According to the forum thread on the nix hash of a directory, which command gives the hash that the first poster wants to get?

→ TEXT SHOWN:
======

I’d like to implement the logic to generate the nix hash of a directory.
I want to get the hash that nix hash path /path/to/dir
gives you, but without relaying on nix (I want to re-implement that logic in a different programming language)
It looks to me that the C++ implementation is here:
static time_t dump(const Path & path, Sink & sink, PathFilter & filter)
{
checkInterrupt();
auto st = lstat(path);
time_t result = st.st_mtime;
sink << "(";
if (S_ISREG(st.st_mode)) {
sink << "type" << "regular";
if (st.st_mode & S_IXUSR)
sink << "executable" << "";
dumpContents(path, st.st_size, sink);
}
else if (S_ISDIR(st.st_mode)) {
sink << "type" << "directory";
/* If we're on a case-insensitive system like macOS, undo
This file has been truncated. show original
But is that algorithm explained/documented somewhere?
1 Like
NobbZ
May 3, 2022, 8:29am
2
I remember having seen it explained somewhere, though I am not sure if that was in an official documentation.
The gist of what I read was:
strip all file attributes and permissions and ownerships that can’t exist in the store
store the folder in a NAR (nix archive)

======

→ DATA BLOCK:
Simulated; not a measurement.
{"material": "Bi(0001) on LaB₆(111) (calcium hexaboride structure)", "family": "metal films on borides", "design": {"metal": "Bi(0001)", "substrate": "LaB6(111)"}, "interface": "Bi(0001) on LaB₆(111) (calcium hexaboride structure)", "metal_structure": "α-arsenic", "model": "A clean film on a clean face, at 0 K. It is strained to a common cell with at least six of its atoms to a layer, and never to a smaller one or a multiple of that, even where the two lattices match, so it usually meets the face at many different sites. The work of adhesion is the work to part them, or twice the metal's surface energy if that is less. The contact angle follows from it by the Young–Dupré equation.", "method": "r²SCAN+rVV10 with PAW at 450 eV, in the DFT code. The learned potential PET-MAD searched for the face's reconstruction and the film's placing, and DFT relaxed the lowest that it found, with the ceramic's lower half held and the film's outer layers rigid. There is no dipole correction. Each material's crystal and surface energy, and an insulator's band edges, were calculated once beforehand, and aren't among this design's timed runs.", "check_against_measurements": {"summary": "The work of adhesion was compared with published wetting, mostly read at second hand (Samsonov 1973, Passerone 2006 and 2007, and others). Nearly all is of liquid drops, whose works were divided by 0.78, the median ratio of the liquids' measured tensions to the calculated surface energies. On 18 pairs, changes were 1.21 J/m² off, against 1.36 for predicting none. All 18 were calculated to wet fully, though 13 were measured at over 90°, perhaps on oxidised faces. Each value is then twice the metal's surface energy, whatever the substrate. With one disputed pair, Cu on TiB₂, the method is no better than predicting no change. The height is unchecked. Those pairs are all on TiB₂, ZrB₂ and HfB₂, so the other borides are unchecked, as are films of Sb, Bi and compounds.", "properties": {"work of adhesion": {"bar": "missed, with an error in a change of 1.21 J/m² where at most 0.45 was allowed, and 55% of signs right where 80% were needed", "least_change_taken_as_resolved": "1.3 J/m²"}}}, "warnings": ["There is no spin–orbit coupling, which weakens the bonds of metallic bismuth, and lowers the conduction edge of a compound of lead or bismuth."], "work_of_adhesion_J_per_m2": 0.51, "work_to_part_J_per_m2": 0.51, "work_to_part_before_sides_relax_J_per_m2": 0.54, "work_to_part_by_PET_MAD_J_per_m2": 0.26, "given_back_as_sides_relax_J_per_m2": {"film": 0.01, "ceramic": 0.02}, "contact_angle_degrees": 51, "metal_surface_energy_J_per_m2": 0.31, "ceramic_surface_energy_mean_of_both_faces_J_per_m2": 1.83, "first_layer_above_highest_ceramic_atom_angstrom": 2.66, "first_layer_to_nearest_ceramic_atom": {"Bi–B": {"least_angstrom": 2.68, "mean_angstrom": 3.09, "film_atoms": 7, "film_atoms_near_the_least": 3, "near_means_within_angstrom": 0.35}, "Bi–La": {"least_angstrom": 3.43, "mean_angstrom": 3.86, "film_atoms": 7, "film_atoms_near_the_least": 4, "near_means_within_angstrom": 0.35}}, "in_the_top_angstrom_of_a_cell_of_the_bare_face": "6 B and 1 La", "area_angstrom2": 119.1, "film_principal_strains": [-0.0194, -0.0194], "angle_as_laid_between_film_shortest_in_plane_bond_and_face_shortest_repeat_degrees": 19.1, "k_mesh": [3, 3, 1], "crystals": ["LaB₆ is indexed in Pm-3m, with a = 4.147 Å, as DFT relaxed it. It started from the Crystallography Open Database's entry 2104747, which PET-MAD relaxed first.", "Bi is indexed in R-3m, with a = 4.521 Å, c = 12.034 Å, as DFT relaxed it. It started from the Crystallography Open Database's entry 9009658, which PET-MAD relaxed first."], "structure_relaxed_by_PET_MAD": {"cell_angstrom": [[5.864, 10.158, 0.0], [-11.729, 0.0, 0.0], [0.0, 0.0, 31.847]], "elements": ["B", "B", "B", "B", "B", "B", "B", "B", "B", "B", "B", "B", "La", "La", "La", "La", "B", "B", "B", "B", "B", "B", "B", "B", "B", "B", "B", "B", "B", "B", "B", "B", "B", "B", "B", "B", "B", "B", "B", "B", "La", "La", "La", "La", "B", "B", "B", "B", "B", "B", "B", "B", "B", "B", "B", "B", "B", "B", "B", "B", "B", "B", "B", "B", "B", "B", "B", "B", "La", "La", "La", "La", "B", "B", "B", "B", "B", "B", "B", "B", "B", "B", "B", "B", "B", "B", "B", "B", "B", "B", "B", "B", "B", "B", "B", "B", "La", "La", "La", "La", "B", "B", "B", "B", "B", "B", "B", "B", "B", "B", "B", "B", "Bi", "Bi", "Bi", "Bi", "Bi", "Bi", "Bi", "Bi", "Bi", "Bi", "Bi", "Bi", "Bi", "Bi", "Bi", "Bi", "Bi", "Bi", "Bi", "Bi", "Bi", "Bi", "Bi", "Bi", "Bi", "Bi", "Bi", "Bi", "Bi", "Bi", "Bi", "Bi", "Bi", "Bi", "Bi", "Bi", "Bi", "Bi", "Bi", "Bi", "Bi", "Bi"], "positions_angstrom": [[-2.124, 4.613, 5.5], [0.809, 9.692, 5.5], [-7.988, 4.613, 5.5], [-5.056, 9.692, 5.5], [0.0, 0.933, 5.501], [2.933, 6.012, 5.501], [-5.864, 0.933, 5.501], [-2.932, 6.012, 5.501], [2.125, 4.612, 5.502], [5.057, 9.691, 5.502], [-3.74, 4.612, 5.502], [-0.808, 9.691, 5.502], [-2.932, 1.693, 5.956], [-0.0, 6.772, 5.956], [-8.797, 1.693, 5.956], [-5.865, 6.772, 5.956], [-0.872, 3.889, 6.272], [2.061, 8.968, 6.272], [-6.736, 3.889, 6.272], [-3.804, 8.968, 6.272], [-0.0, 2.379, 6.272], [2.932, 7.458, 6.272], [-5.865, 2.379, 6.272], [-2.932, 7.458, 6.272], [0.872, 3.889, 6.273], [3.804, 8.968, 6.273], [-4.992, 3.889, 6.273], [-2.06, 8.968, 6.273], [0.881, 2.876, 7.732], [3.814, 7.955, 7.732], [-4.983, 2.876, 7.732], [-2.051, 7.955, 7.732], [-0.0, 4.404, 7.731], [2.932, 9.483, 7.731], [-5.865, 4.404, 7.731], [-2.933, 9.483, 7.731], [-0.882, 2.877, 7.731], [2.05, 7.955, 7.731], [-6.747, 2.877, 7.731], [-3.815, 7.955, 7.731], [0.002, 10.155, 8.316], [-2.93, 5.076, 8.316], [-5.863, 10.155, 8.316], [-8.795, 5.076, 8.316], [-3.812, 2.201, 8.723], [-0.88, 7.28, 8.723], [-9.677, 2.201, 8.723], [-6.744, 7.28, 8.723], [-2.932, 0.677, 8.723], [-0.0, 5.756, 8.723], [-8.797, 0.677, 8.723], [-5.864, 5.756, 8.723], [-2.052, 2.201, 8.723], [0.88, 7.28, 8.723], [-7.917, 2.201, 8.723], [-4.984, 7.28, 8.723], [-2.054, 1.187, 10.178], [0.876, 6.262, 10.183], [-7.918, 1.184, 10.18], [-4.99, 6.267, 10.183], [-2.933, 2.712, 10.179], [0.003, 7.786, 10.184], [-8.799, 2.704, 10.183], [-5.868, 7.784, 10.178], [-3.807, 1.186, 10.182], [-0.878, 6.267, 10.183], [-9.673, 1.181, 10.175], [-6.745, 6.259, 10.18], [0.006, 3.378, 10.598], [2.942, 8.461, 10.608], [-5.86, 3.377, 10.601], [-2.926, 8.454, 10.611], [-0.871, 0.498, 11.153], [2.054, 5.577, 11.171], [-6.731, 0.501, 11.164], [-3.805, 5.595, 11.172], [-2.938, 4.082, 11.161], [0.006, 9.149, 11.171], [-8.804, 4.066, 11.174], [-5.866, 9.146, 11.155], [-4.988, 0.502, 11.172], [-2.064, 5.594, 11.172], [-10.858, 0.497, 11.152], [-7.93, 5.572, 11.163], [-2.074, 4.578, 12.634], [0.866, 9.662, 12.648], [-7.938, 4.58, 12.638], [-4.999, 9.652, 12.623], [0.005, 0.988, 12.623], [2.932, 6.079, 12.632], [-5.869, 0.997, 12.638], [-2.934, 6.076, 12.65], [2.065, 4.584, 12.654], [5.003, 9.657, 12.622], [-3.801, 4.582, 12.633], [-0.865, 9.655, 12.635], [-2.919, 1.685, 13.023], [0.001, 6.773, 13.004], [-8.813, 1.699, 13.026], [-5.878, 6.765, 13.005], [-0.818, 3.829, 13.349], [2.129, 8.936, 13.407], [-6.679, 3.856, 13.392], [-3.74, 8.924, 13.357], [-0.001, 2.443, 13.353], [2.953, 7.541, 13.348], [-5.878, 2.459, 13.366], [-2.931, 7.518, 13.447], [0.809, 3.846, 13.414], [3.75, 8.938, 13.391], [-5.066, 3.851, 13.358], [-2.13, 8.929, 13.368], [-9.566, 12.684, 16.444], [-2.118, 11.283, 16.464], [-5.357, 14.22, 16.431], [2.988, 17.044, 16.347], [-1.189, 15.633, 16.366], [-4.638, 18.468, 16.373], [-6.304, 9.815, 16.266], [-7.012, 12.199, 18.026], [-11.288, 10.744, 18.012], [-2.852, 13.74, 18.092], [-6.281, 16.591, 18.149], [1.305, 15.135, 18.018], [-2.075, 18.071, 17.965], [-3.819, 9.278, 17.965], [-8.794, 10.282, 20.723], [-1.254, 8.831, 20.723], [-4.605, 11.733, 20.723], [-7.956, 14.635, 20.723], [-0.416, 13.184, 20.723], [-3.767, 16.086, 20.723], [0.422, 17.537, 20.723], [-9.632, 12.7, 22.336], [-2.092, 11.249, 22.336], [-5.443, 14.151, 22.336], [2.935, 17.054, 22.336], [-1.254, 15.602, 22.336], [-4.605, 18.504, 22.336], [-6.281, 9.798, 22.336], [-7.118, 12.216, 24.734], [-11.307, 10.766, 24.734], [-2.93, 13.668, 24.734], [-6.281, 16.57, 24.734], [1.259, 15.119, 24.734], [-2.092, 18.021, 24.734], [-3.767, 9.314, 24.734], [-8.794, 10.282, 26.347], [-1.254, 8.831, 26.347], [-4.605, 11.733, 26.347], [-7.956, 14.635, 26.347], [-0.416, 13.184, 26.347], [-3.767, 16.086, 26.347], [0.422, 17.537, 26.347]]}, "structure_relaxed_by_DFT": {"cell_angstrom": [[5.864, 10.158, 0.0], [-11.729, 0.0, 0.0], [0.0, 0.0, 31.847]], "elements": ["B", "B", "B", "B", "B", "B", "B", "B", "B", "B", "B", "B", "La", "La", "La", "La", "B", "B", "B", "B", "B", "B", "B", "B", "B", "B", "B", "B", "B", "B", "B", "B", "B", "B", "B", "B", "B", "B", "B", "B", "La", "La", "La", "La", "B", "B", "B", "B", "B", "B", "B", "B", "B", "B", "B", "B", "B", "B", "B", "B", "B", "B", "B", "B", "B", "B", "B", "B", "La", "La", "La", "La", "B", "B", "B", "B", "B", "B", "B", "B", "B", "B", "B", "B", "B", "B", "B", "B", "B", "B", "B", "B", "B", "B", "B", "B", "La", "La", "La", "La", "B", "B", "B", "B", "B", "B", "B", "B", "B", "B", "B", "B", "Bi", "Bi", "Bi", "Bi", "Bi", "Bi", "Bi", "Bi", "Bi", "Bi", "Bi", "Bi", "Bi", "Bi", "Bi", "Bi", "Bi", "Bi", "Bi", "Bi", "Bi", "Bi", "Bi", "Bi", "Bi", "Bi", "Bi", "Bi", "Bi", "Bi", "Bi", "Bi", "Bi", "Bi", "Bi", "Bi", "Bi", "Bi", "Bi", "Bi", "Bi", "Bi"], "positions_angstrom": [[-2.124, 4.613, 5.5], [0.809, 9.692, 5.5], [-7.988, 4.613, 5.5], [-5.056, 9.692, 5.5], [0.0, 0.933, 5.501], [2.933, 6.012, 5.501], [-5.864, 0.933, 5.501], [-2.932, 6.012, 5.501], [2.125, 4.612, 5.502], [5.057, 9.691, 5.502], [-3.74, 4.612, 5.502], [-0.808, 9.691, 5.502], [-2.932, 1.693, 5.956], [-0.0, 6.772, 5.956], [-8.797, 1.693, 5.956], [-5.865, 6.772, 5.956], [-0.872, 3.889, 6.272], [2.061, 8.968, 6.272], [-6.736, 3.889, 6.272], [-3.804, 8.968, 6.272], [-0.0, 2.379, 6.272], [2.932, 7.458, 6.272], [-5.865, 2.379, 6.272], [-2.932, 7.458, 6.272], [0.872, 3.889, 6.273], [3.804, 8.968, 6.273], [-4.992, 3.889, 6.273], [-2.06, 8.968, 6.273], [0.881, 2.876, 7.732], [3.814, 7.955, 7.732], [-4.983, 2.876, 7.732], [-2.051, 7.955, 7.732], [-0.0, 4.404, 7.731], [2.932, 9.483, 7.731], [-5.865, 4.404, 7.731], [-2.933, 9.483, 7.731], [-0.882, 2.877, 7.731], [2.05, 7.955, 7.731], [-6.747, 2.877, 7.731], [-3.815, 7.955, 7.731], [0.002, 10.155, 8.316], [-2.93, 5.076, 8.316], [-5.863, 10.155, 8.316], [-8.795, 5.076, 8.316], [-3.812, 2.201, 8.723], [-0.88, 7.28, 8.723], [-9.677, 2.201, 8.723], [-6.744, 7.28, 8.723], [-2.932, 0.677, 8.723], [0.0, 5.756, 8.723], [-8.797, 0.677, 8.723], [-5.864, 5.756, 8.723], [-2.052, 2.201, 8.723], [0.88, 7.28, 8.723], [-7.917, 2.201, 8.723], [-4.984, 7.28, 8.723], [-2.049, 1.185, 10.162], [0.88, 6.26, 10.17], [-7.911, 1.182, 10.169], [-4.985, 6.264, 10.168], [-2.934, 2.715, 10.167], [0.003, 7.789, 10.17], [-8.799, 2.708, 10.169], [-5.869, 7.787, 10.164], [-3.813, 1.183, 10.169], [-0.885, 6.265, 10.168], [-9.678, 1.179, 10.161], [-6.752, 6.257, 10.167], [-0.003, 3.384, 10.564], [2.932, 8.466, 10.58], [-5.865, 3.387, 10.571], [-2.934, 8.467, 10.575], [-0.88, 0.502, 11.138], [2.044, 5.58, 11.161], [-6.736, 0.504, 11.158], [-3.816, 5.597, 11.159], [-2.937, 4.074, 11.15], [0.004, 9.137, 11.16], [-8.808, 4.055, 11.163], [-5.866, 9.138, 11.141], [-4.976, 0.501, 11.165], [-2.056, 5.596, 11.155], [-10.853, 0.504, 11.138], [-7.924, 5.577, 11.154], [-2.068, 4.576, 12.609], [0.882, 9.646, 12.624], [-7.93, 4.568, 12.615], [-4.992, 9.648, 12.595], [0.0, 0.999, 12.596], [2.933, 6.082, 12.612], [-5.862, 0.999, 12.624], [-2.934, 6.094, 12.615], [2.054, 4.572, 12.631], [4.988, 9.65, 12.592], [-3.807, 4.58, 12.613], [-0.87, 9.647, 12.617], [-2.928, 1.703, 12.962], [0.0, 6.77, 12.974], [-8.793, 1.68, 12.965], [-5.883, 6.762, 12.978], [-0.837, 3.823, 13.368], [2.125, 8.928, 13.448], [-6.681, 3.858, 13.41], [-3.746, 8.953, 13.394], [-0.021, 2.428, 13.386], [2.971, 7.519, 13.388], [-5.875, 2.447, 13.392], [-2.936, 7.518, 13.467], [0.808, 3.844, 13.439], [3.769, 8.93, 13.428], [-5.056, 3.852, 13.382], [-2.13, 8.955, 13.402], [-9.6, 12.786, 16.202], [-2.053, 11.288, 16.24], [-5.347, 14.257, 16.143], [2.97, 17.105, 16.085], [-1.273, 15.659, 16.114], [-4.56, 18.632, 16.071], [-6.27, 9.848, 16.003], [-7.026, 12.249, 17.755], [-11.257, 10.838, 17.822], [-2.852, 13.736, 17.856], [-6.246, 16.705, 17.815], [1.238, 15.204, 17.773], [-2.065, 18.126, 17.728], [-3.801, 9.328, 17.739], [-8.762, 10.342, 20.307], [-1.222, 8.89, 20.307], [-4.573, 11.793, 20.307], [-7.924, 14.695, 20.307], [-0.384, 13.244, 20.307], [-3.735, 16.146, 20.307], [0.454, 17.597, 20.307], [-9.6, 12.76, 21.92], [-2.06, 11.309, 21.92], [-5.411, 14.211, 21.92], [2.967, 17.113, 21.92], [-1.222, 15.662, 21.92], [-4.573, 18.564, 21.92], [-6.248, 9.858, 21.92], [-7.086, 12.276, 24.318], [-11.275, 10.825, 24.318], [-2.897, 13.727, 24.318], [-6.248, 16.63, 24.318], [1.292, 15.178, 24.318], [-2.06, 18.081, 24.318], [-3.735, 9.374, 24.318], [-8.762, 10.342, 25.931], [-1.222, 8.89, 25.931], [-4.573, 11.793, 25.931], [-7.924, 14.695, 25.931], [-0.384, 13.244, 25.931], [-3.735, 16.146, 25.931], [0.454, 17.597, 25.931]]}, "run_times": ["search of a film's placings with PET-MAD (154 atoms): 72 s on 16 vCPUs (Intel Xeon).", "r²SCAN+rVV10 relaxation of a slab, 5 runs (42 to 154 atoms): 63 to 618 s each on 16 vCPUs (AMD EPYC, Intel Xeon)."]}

======

→ EXPECTED ANSWER: nix hash path /path/to/dir